Abstract
Span classification is a popular method for nested named entity recognition. To recognise full-span named entities, span-based models should enumerate and verify all possible entity spans in a sentence, which leads to serious problems regarding computational complexity and data imbalance. In this study, we propose a boundary regression model to support full-span named entity recognition, where a regression operation is adopted to refine spatial locations of entity spans in a sentence. Therefore, instead of exhaustively enumerating all possible spans, we need only verify a small number of them. Span boundaries are regressed to find all possible named entities in a sentence. Furthermore, for a better representation of long-named entities, a multi-granule sentence representation is adopted to encode semantic features with different semantic granularities. In our experiments, even enumerating a small number of entity spans, our model still has competitive performance, achieving 87.35% and 80.85% F1 scores on the ACE2005 and GENIA datasets.

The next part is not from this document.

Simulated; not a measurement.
{"formula": "Ba2Pd6ZnBi", "space_group": "C2/m", "property": "optical response and colour of a metal", "method": {"name": "r²SCAN", "program": "dft", "known_error": "In our tests on 21 metals, its reflectance near 633 nm missed the measured one by 4 percentage points in the median, but by 19 to 28 in copper, TiN and AuAl₂, and in an earlier test by 38 in VN."}, "notes": ["The spectrum is that of independent particles, without local fields or spin–orbit coupling. The free electrons' damping isn't calculated, but taken as 0.1 eV. The transitions between bands are smeared by 0.1 eV, and their lifetimes, which would smooth peaks and dips, are left out.", "A reflectance is a flat surface's at normal incidence, and the colour is that of its mirror reflection in daylight. They and ε are means over polarisations. The film is free-standing and has that mean ε, and the sunlight is AM1.5G. The sphere is far smaller than the wavelength, and a value for a range is a mean over photon energy.", "The lowest plasmon is taken as the first energy at which ε₁ rises through zero with an ε₂ under 2, or under 5 if that zero is sharp."], "values": {"unscreened_plasma_energy_of_free_electrons_eV": 2.35, "least_unscreened_plasma_energy_over_polarisations_eV": 1.73, "polarisation_of_plasmon_and_onset": "in the direction in which the crystal conducts best", "lowest_plasmon_eV": null, "interband_onset_eV": null, "reflectance_percent": {"450 nm": 52, "550 nm": 55, "633 nm": 53, "650 nm": 52}, "permittivity_at_633_nm": {"ε1": 2.3, "ε2": 21}, "interband_ε2": {"0.5 eV": 38, "0.75 eV": 29, "1 eV": 29, "1.25 eV": 22, "1.5 eV": 19, "2 eV": 21, "3 eV": 9.1, "5 eV": 4.3}, "colour_CIELAB": {"L*": 79, "a*": -1, "b*": 2, "C*": 2}, "sunlight_absorbed_by_an_opaque_piece_percent": 47, "daylight_through_a_10_nm_film_percent": 25, "width_of_hyperbolic_range_eV": 0.0, "absorption_of_a_small_sphere_in_water_um2_per_um3": {"400 to 700 nm": 20, "700 to 1350 nm": 5.8}, "mean_interband_ε2_from_800_to_2500_nm": 27}, "structure": {"cell": {"a": 12.532, "b": 5.703, "c": 8.761, "beta": 131.6}, "sites": [["Ba", "4i", 0.2619, 0, 0.7199], ["Pd", "4i", 0.2439, 0, 0.0992], ["Pd", "8j", 0.0228, 0.2386, 0.7758], ["Zn", "2a", 0, 0, 0], ["Bi", "2d", 0, 0.5, 0.5]], "relaxed_in": "r²SCAN", "starting_structure": "a calculated one from the Alexandria database"}, "ground_state": {"method": "r²SCAN", "program": "dft", "energy_above_hull_meV_per_atom": 85, "magnetic_order": "none"}, "notes_on_the_results": {"notes": ["The free electrons' plasma energy is 2.35 eV (2.7 along b, 2.5 at 26° from c and 1.7 at 16° from a). The plasmon is given for light polarised in the direction in which the crystal conducts best. That polarisation's ε₁ first rises through zero at 0.62 eV, but with an ε₂ of 37 that is too damped to count as a plasmon. That polarisation has no plasmon up to 24 eV.", "For light polarised in the direction in which the crystal conducts best, the ε₂ of the transitions between bands is already over 1 at 0.3 eV, the lowest energy that is looked at, so no onset is given.", "At 633 nm, by axis, ε is −0.35 + 21i nearly perpendicular to the ab plane, 2.7 + 19i along b and 4.6 + 23i at 3° from a. Depending on the polarisation, the reflectance runs from 51 to 54%, a contrast of 3 points.", "The absorption of a small sphere of it in water has no strong, clear peak between 0.5 and 5 eV, but rises to 79 μm² per μm³ by 5 eV. The sphere's plasmon needs ε₁ near −3.5 and a small ε₂.", "From 4.91 eV to 7.42 eV, ε₁ is negative for one polarisation and positive for another, and that is the widest of several such stretches. But to count as hyperbolic it has to be larger in size than ε₂ in both, and no such range is 0.05 eV wide. Within that stretch it comes nearest at 5.72 eV, where ε is −1.3 + 4.4i at 8° from c and 0.72 + 4.0i along b."]}, "run_times": {"this_property": ["r²SCAN single point with independent-particle optics (10 atoms, 288 k-points, 144-point k-mesh for the optics, 184 bands, k·p interpolation between the k-points): 72 s on 16 vCPUs (Intel Xeon)."]}}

Analytical experiments show that our model is able to find all named entities in a sentence without exhaustively verifying all possible entity spans. It is effective in mitigating the computational complexity and data imbalance problems in full-span named entity recognition.
Disclosure statement
No potential conflict of interest was reported by the author(s).
Notes
4 Strictly speaking, an entity span is a substring of a sentence. A textual box is an abstract representation of an entity span in a feature map layer. In this paper, the two terms are interchangeable unless explicitly stated.